The Chinese head of a six-nation regional group with a rapidly rising profile suggested Tuesday he did not consider Iran a terrorist nation, AFP reported.
Zhang Deguang, secretary general of the Shanghai Cooperation Organization (SCO), made the remark nine days before a group summit in China where Iranian President Mahmoud Ahmadinejad is invited due to his nation's observer status.
"We can't agree to calling a state with SCO observer status a state supporter of terrorism," Zhang told reporters at a briefing in Beijing, introducing key topics at the Shanghai summit on June 15.

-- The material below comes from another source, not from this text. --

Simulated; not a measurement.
{"formula": "ScAgAl", "space_group": "P-62m", "property": "electric field gradients and quadrupole couplings", "method": {"name": "r²SCAN", "program": "dft", "known_error": "In our tests on 74 crystals, 83 quadrupole couplings of various elements lay typically 10% from the measured ones, and within 25% four times in five, though small ones can be far off."}, "notes": ["The gradients are for atoms at rest. Vzz is the tensor's principal value of largest size. A coupling is the size of eQVzz/h, for the isotope's tabulated quadrupole moment Q (Stone, IAEA, INDC(NDS)-0833, 2021). A site's number counts its element's sites in the structure's order."], "caution": "Some of these results are doubtful; see the notes after them.", "values": {"sites": {"Sc": {"Vzz_1e21_V_per_m2": 0.86, "asymmetry": 0.39, "isotope": "45Sc", "quadrupole_coupling_size_MHz": 4.57, "highest_NQR_line_MHz": 0.963}, "Ag1": {"Vzz_1e21_V_per_m2": 8.29, "asymmetry": 0.0}, "Ag2": {"Vzz_1e21_V_per_m2": 7.17, "asymmetry": 0.0}, "Al": {"Vzz_1e21_V_per_m2": 1.31, "asymmetry": 0.92, "Vzz_axis": "along c", "isotope": "27Al", "quadrupole_coupling_size_MHz": 4.64, "highest_NQR_line_MHz": 1.24}}}, "structure": {"cell": {"a": 7.454, "c": 3.484}, "sites": [["Sc", "3f", 0.3942, 0, 0], ["Ag", "1a", 0, 0, 0], ["Ag", "2d", "1/3", "2/3", 0.5], ["Al", "3g", 0.7307, 0, 0.5]], "relaxed_in": "r²SCAN", "starting_structure": "a calculated one from the Open Quantum Materials Database"}, "ground_state": {"method": "r²SCAN", "program": "dft", "energy_above_hull_meV_per_atom": 31, "magnetic_order": "none"}, "notes_on_the_results": {"notes": ["By Löwdin's projections, Al's p orbital along the axis of Vzz holds 0.83 electrons, and the two across it 0.96 each on average. These counts move charge from anions to cations, so they compare only between sites with like neighbours, and to about 0.03 electron. In our tests an imbalance of under 0.2 electron followed the gradient poorly.", "At Sc, Ag1 and Ag2, a coarser mesh of k-points may change the gradient by up to a quarter, or by 0.04 × 10²¹ V/m² where it is small.", "Where the asymmetry is near 1, Vzz's sign and axis say little.", "The remaining notes are on the crystal's structure and ground state.", "Another structure of this formula, one from Alexandria in space group P-6m2, lies 8 meV per atom below the crystal."]}, "run_times": {"this_property": ["r²SCAN single point with electric field gradients (9 atoms, 2,783 k-points): 25 s on 16 vCPUs (Intel Xeon).", "r²SCAN single point with electric field gradients (9 atoms, 1,458 k-points): 27 s on 4 vCPUs (AMD EPYC).", "r²SCAN single point (9 atoms, 686 k-points): 20 s on 4 vCPUs (AMD EPYC).", "Together these used 9.8 vCPU-minutes."]}}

"If we have indisputable evidence that a country supports terrorism, we wouldn't agree to letting it be an observer," he said.
Zhang made the comment two days after US Defense Secretary Donald Rumsfeld criticized China and Russia, the two largest members of the SCO, for seeking to draw Iran closer to the group.
"It strikes me as strange that one would want to bring into an organization that says it's against terrorism ... one of the leading terrorist nations in the world, Iran," Rumsfeld said in Singapore, according to AFP.
Zhang said on Tuesday he did not think that attendance by Iran's leader, yet to be confirmed, would hurt attempts to solve the standoff over the Islamic republic's nuclear program.
"I would say that I don't see any contradiction between the peaceful settlement of the nuclear issue and the participation of the Iranian leader at the summit in Shanghai," he said.
Apart from China and Russia, the SCO includes the four former Soviet Central Asian states of Kazakhstan, Kyrgyzstan, Tajikistan and Uzbekistan.
Iran, Pakistan, India and Mongolia are observer nations and there has been increasing speculation that China and Russia may be looking to expand the organization to give it greater regional clout.
Officially formed only at the start of the decade, the SCO has gradually attracted more attention, with some observers seeing it as an embryonic Asian version of the North Atlantic Treaty Organization (NATO).
Zhang denied the SCO intended to be any rival to NATO.
"The idea that a NATO of the east is entirely baseless, I think," Zhang told the briefing. "The SCO is not directed at any third party."